Explorer les marges du ‘gothic villain‘ dans Le Moine (1796) de Lewis et Dracula (1897) de Stoker : représentations de l‘abjection dans les ‘transcréations‘ cinématographiques de Dominik Moll (2011) et Francis Ford Coppola (1992)
Abstract
Although the eras, places and protagonists underlying the diegesis of these two bestsellers (written in English but whose French translation was just as resounding) are different, Lewis and Stoker, a hundred years apart, achieve a representation of abjection that feeds on the same aesthetic of horror (theorized by Ann Radcliffe) which served as a pillar for the development of a whole section of the “fantastique-merveilleux”, a todorovian category rooted in the unexplained supernatural, in a context where the devil seems to explicitly or implicitly pull several strings.
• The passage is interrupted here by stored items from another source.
Crystal, Symmetry, Functional, Result, observed
lanthanum nickel chromium oxide La2NiCrO6, "P6_3/mmc, hexagonal", r2SCAN+rVV10, ρ 6.63 g/cm3; cohesive energy per atom 5.89 eV per atom; density of states at the Fermi level 0.157 per eV per atom, -
Ge4SbAsTe4, "R-3m, rhombohedral", r2SCAN+rVV10, ρ 6.39 g/cm3; ΔE vs. competing phases 96 meV per atom; cohesive energy per atom 3.19 eV per atom; density of states at the Fermi level 0.04 per eV per atom, -
Ba3CuBeO5, P21/m, DFT (r2SCAN), ρ 5.21 g/cm3; ΔE vs. competing phases 62 meV per atom; cohesive energy per atom 5.21 eV per atom, -
manganese dioxide (MnO2), "P-3m1, trigonal", DFT (PBE), ρ 5.11 g/cm3; ΔE vs. competing phases 66 meV per atom; cohesive energy per atom 4.99 eV per atom, "MnO2 (phase not stated): cohesive energy = 4.4881 eV per atom (298.15 K, atomisation enthalpy at 298 K); MnO2 (pyrolusite, P42/mnm): density = 5.06 g/cm³ (single crystal)"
DFT results

Compound	Symmetry	Method	Spin moment of W [μB]
monoclinic tungsten(IV) oxide	-	DFT (PBE)	0.00
tungsten(IV) telluride (WTe<sub>2</sub>)	Pmn2<sub>1</sub>	vdW-DF-cx	0.00
purple tungsten oxide (W<sub>18</sub>O<sub>49</sub>)	P2/m	DFT-LDA	0.00
tungsten(IV) chloride (WCl<sub>4</sub>)	C2/m	r2SCAN meta-GGA	0.00
W10O29	P2/m	DFT (PBE)	0.00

From this perspective, with the help of a few case studies centered mainly on two manifestations of the abject — the corpse and the satanic presence, we propose to question the film adaptation of these two novels to answer the following question: does abjection — both in its psychological and phenomenological dimension as developed by Julia Kristeva, and in the cultural or anthropological aspect, as developed by Georges Bataille, although solicited in both novels, export as effectively among moviegoers who, on the one hand, are overexposed to an escalation of macabre images in Coppola‘s Dracula, while, on the other hand, they must imagine them in Moll's Monk?